A celebration of old and new – Brunswick

Peek House is an alteration and additions project to a Victorian cottage in Brunswick, Melbourne. The concept for Peek House was to expand on the charm and quaintness of the original cottage as a muse for a new contemporary home. Kuzman Architecture skillfully embedded into the essence of the design a want to celebrate old and new, rough and smooth, dark and light. The original house consisted of two front bedrooms and a living room at the rear that was internalised – cut off from the garden by a series of lean-to additions. The original house grew increasingly darker and smaller as you traveled through the spaces. The brief was to provide a separate kids area, a larger integrated living space that connects to the garden, new modern amenities, and to introduce much-needed natural light and volume on what is a very tight site. It was vital to the owners that new works were not soulless additions and that we add a sense of individuality to their homes.
The heritage verandah, front entry, and main bedroom were retained and restored. The second bedroom was converted into a combined bathroom laundry by inserting half-height tiled partitions, thus retaining the room’s heritage proportions and features. The home’s history is displayed through retained rough-textured brickwork and fireplaces, contrasting dramatically against crisp new materials of the living addition. The material pallet was kept to a minimum, allowing light, texture, and volumes to be the center of attention. Supported by exposed timber framing the first-floor addition accommodates the kids’ area beneath a steep asymmetrical roofline. Framed voids between floors funnel light to below whilst giving views to the peeked volumes above.
A triangular window between old and new rooflines acts as a sundial projecting a triangular beam of light across the walls. The time of day and seasons are now at the heart of the house. As a worker’s terrace cottage, the home sits as part of a row of similar forms. The tight site and planning conditions informed the new asymmetrical roofline that peeks subtly above existing rooflines from the rear laneway but is entirely invisible from the front heritage façade.

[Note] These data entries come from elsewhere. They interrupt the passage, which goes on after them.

First-principles data

Task: estimate the r²SCAN+rVV10 result for Mg2PoTe in #156.
Answer: crystallographic density Dx 4.59 g/cc, energy relative to competing phases 3 meV/atom and cohesive energy Ec 3.02 eV per atom

Q: What does r²SCAN+rVV10 give for Ca11Te9Cl4 in #166?
A: The crystallographic density Dx is 3.96 g/cc, the energy relative to competing phases is 13 meV/atom and the cohesive energy Ec is 4.29 eV per atom.

Task: estimate the r²SCAN+rVV10 result for K2NaP in #194.
Answer: crystallographic density Dx 1.85 g/cc, energy relative to competing phases -23 meV/atom and cohesive energy Ec 2.06 eV per atom

Q: What does r²SCAN+rVV10 give for vacancy-ordered double perovskite potassium hexachlorotitanate in #225?
A: The crystallographic density Dx is 2.48 g/cc, the energy relative to competing phases is -80 meV/atom and the cohesive energy Ec is 3.78 eV per atom.
Experiment gives it a density of 2.4 g/cm³ (298 K).

Q: What does DFT (r2SCAN) give for NbNiSi in #62?
A: The crystallographic density Dx is 7.43 g/cc, the energy relative to competing phases is -47 meV/atom, the cohesive energy Ec is 6.01 eV per atom and the DOS(EF) is 0.61 per eV per atom.

Q: What does DFT (r2SCAN) give for Mg3NiPd2 in #65?
A: The crystallographic density Dx is 6.32 g/cc, the energy relative to competing phases is 36 meV/atom, the cohesive energy Ec is 3.49 eV per atom and the DOS(EF) is 0.43 per eV per atom.

Q: What does DFT (r2SCAN) give for Ni2Si (dinickel silicide) in #189?
A: The crystallographic density Dx is 7.51 g/cc, the energy relative to competing phases is -42 meV/atom, the cohesive energy Ec is 5.18 eV per atom and the DOS(EF) is 0.30 per eV per atom.
Experiment gives Ni2Si (Pnma) a density of 7.2 g/cm³ (290 K).

Task: estimate the DFT (r2SCAN) result for NpNCl in #129.
Answer: crystallographic density Dx 9.02 g/cc and cohesive energy Ec 5.50 eV per atom

Task: estimate the DFT (PBE) result for BaPt in Fm-3m.
Answer: crystallographic density Dx 8.29 g/cc, energy relative to competing phases 148 meV/atom and cohesive energy Ec 4.36 eV per atom

Task: estimate the DFT (r2SCAN) result for Ca3Mg4Si4 in #71.
Answer: crystallographic density Dx 2.27 g/cc, cohesive energy Ec 3.31 eV per atom and DOS(EF) 0.113 per eV per atom

Q: What does r²SCAN+rVV10 give for RbTlO2 in #194?
A: The crystallographic density Dx is 8.10 g/cc, the energy relative to competing phases is -86 meV/atom and the cohesive energy Ec is 3.42 eV per atom.

Q: What does DFT-LDA give for CaBe2Ge2-type NdNi2As2?
A: The crystallographic density Dx is 8.71 g/cc and the DOS(EF) is 0.33 per eV per atom.

Q: What does DFT (r2SCAN) give for U2SiSb in C2/m?
A: The crystallographic density Dx is 9.75 g/cc, the cohesive energy Ec is 5.03 eV per atom and the DOS(EF) is 0.331 per eV per atom.

Task: estimate the r²SCAN+rVV10 result for TlScSe2 in P-3m1.
Answer: crystallographic density Dx 6.51 g/cc, energy relative to competing phases 26 meV/atom and cohesive energy Ec 4.42 eV per atom

Task: estimate the DFT (r2SCAN) result for YAcS2 in #166.
Answer: crystallographic density Dx 6.42 g/cc, energy relative to competing phases 25 meV/atom, cohesive energy Ec 5.64 eV per atom and DOS(EF) 0.44 per eV per atom

Q: What does DFT (r2SCAN) give for hexagonal potassium hexafluorogermanate in #186?
A: The crystallographic density Dx is 3.38 g/cc, the energy relative to competing phases is -73 meV/atom and the cohesive energy Ec is 4.20 eV per atom.
Experimentally, K2GeF6 (hexagonal) has a density of 3.32 g/cm³.

Q: What does DFT (r2SCAN) give for MoIrPd2 in #10?
A: The crystallographic density Dx is 14.02 g/cc, the energy relative to competing phases is 41 meV/atom, the cohesive energy Ec is 5.40 eV per atom and the DOS(EF) is 0.86 per eV per atom.

Task: estimate the r²SCAN+rVV10 result for SrAuSb in #194.
Answer: crystallographic density Dx 8.12 g/cc, energy relative to competing phases -133 meV/atom, cohesive energy Ec 3.85 eV per atom and DOS(EF) 0.03 per eV per atom

Q: What does DFT (r2SCAN) give for NiCu2Zn3 in #123?
A: The crystallographic density Dx is 8.70 g/cc, the energy relative to competing phases is 9 meV/atom, the cohesive energy Ec is 2.96 eV per atom and the DOS(EF) is 0.35 per eV per atom.

Task: estimate the DFT (r2SCAN) result for ZrSnO4 in P2/c.
Answer: crystallographic density Dx 6.21 g/cc, energy relative to competing phases 40 meV/atom and cohesive energy Ec 6.15 eV per atom

Q: What does r²SCAN+rVV10 give for BaIBr (barium bromoiodide) in #62?
A: The crystallographic density Dx is 5.16 g/cc, the energy relative to competing phases is -46 meV/atom and the cohesive energy Ec is 4.09 eV per atom.
Measurements on BaIBr (Pnma) find a density of 5.2 g/cm³ (single crystal, Eu-doped).

Task: estimate the optB86b-vdW result for ordered Ga0.5Al0.5P in #115.
Answer: crystallographic density Dx 3.20 g/cc and energy relative to competing phases 3 meV/atom

Q: What does DFT (PBEsol) give for Ti2W2Al2C5 in #187?
A: The crystallographic density Dx is 8.13 g/cc and the DOS(EF) is 0.13 per eV per atom.

Q: What does r²SCAN+D3 give for LaOBr (lanthanum oxybromide) in #129?
A: The crystallographic density Dx is 6.11 g/cc and the energy relative to competing phases is -177 meV/atom.
As measured, LaOBr (P4/nmm) has a density of 6.11 g/cm³ (PbFCl type, X-ray density from lattice constants, X-ray diffraction).

Task: estimate the DFT (r2SCAN) result for Ni7Pb4As6 in #166.
Answer: crystallographic density Dx 9.20 g/cc, energy relative to competing phases 39 meV/atom, cohesive energy Ec 3.79 eV per atom and DOS(EF) 0.50 per eV per atom

Task: estimate the r²SCAN+rVV10 result for spinel Lu2MgSe4.
Answer: crystallographic density Dx 6.18 g/cc, energy relative to competing phases -2 meV/atom and cohesive energy Ec 5.03 eV per atom

Task: estimate the r²SCAN+rVV10 result for AgSb2Te4 in #166.
Answer: crystallographic density Dx 6.84 g/cc, energy relative to competing phases -1 meV/atom, cohesive energy Ec 2.80 eV per atom and DOS(EF) 0.41 per eV per atom

Task: estimate the DFT (r2SCAN) result for Mg2Cu2GaAl in Ama2.
Answer: crystallographic density Dx 4.93 g/cc, energy relative to competing phases -8 meV/atom, cohesive energy Ec 3.17 eV per atom and DOS(EF) 0.19 per eV per atom

Q: What does r²SCAN+rVV10 give for LaBiOSeS in #129?
A: The crystallographic density Dx is 6.63 g/cc, the energy relative to competing phases is 36 meV/atom and the cohesive energy Ec is 5.00 eV per atom.

Task: estimate the DFT (PBE) result for niobium trisulfide-V in #11.
Answer: crystallographic density Dx 3.83 g/cc, energy relative to competing phases 43 meV/atom, cohesive energy Ec 4.82 eV per atom and DOS(EF) 0.29 per eV per atom
When NbS3 (distorted ZrSe3 type, P-1) is measured, the density is 4.143 g/cm³.

Q: What does DFT (r2SCAN) give for ThCu2P2 in P4/nmm?
A: The crystallographic density Dx is 8.53 g/cc, the cohesive energy Ec is 4.78 eV per atom and the DOS(EF) is 0.374 per eV per atom.

Q: What does DFT (r2SCAN) give for SrCu2GeS4 in #23?
A: The crystallographic density Dx is 4.10 g/cc.
Experimentally, SrCu2GeS4 (trigonal) has a density of 4.12 g/cm³ (from lattice parameters, X-ray).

The considerable expense was required to rectify the cottage, with budget becoming a constraint for the proposed works. However, cost-saving measures resulted in opportunities for bold interventions and considered restraint. An off-the-shelf, the staircase was emboldened with terracotta paint, the structure was left exposed and kitchen cabinetry paired back to its frame.
Both original and new sections of the house had insulation added to walls, ceiling, floorboards, and concrete slab to meet new energy standards. Windows are double glazed with openings that enable good cross-flow ventilation. The new design focussed on opportunities for Northern and Western light and solar gain. Western windows have custom awnings to protect against the summer sun. Gas fixtures were made redundant and there is provision for a future solar system. The site has a 3000ltr rainwater harvesting system for garden irrigation and toilet flushing.